Apache Spark architecture with YARN
Apache Spark on YARN

Spark applications run on distributed clusters and follow a master/slave architecture. Spark supports multiple cluster managers like Mesos, YARN and comes with one of its own. But production deployments generally use YARN (Yet Another Resource Negotiator), and this post will be based on such a setup.

When you submit a spark application using the spark-submit command, the spark-submit utility interacts with the resource manager of the cluster and creates a container in one of the nodes, called the Application Master.

The driver program runs within the application master and creates a SparkContext.

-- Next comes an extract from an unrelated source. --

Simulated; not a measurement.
{"formula": "HfZr2Fe", "space_group": "C2/m", "property": "magnetic ground state among collinear orders", "method": {"name": "r²SCAN", "program": "dft", "known_error": "On metals of V to Ni other than oxides and halides in our tests, it told rightly whether a magnet has a net moment or is an antiferromagnet in 82 of 96, made strong magnets' net moments 14% too large on average, and gave moments to 13 of 22 that have no magnetic order. Its competing phases and elements may have used any of our builds. Put on one zero, their energies agreed within 0.13 meV per atom in nine of ten, but about one magnetic run in fifty ended in another state."}, "notes": ["The moments are spins alone, and a site's is that within a sphere whose radius is about 0.4 of its atom's shortest bond.", "A label such as Zr1 counts that element's sites, in the structure's order.", "The values with spin–orbit coupling rest on a further run, with no atom moved and the spins started along c. All the others leave it out.", "r²SCAN puts the magnetic metals Cr, Fe and Co too low in energy beside many of their compounds, so one that has been made can seem unstable, most of all where that element is among its competing phases.", "Plain r²SCAN's moments in the antiferromagnetic metals that we tested were about right where the measured ones are large, but 1 to 2 μB too high where those are about 2 μB or less. Plain r²SCAN also gives moments, small or large, to many metals that have no magnetic order."], "caution": "Some of these results are doubtful; see the notes after them.", "values": {"magnetic_order": "antiferromagnetic", "kind_of_order_is_decided_in_this_method": true, "net_moment_μB_per_formula_unit": 0.0, "site_moments_μB": {"Zr1": [0.13, -0.13], "Zr2": [0.22, -0.22], "Fe": [1.63, -1.63]}, "with_spin_orbit": {"sizes_of_spin_moments_μB": {"Zr": 0.17, "Fe": 1.62}}, "without_it_on_the_same_k_points": {"sizes_of_spin_moments_μB": {"Zr": 0.17, "Fe": 1.63}}, "list_of_orders": [{"order": "parallel spins", "energy_meV_per_magnetic_atom": 0}, {"order": "spins opposed in none of the Fe–Fe pairs at 3.27 Å, all at 4.76 Å and all at 5.68 Å", "energy_meV_per_magnetic_atom": 1.2}, {"order": "the ground state's order (spins opposed in none of the Fe–Fe pairs at 3.27 Å, half at 4.76 Å and all at 5.68 Å)", "energy_meV_per_magnetic_atom": 5.8}, {"order": "spins opposed in none of the Fe–Fe pairs at 3.27 Å, none at 4.76 Å and all at 5.68 Å", "energy_meV_per_magnetic_atom": 8.8}, {"order": "spins opposed in all of the Fe–Fe pairs at 3.27 Å, half at 4.76 Å and half at 5.68 Å", "energy_meV_per_magnetic_atom": 75}]}, "structure": {"cell": {"a": 10.938, "b": 3.274, "c": 8.886, "beta": 91.83}, "sites": [["Hf", "4i", 0.0726, 0, 0.2587], ["Zr", "4i", 0.3614, 0, 0.4369], ["Zr", "4i", 0.3676, 0, 0.0529], ["Fe", "4i", 0.2366, 0, 0.7628]], "relaxed_in": "r²SCAN", "starting_structure": "a calculated one from the Alexandria database"}, "ground_state": {"method": "r²SCAN", "program": "dft", "energy_above_hull_meV_per_atom": 111}, "notes_on_the_results": {"notes": ["By their coarse meshes of k-points, the list's energies can be several meV off.", "The crystal's relaxation began in space group Cmcm with 8 atoms in the primitive cell, and didn't keep that symmetry.", "Spins are parallel out to 3.27 Å, and opposed in all of the Fe–Fe pairs at 4.52 Å and in none at 4.97 Å.", "This is the lowest state found from 18 collinear starts. The list's distances and energies, per Fe, are from rougher runs with fewer k-points, on the structure relaxed from parallel spins. With the two compared states relaxed and with the full k-points, this state lies 15.9 meV per Fe below parallel spins. The list leaves out further states, from +14.2 up.", "This order ends lower than in the list, after a relaxation that strains the crystal by up to 1.7% and shifts atoms by up to 0.12 Å."]}}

The application master negotiates with the resource manager to get resources as requested by spark, along with locality preferences.

Once the resource manager identifies resources, it sends a lease with security tokens to the application master. (Resources here refer to being able to run containers in woker nodes, with the required CPU and memory)

The application master gains access to these resources by sending the lease to the individual node managers, asking them to create executor containers by passing a CLC (container launch context), which includes information about environment variables, the jar/python/other files etc.

The SparkContext will then, through TaskScheduler, creates and allocates the tasks to these executors as per the DAG generated.

The executors directly communicate with the driver and the driver keeps listening to executor heartbeats to know their statues.

When the tasks are completed, the SparkContext is closed and the driver exits. This causes the application master to terminate and thus releases the leased resources back to the cluster.

This is all you need to know about Apache Spark to get started into building amazing distributed applications.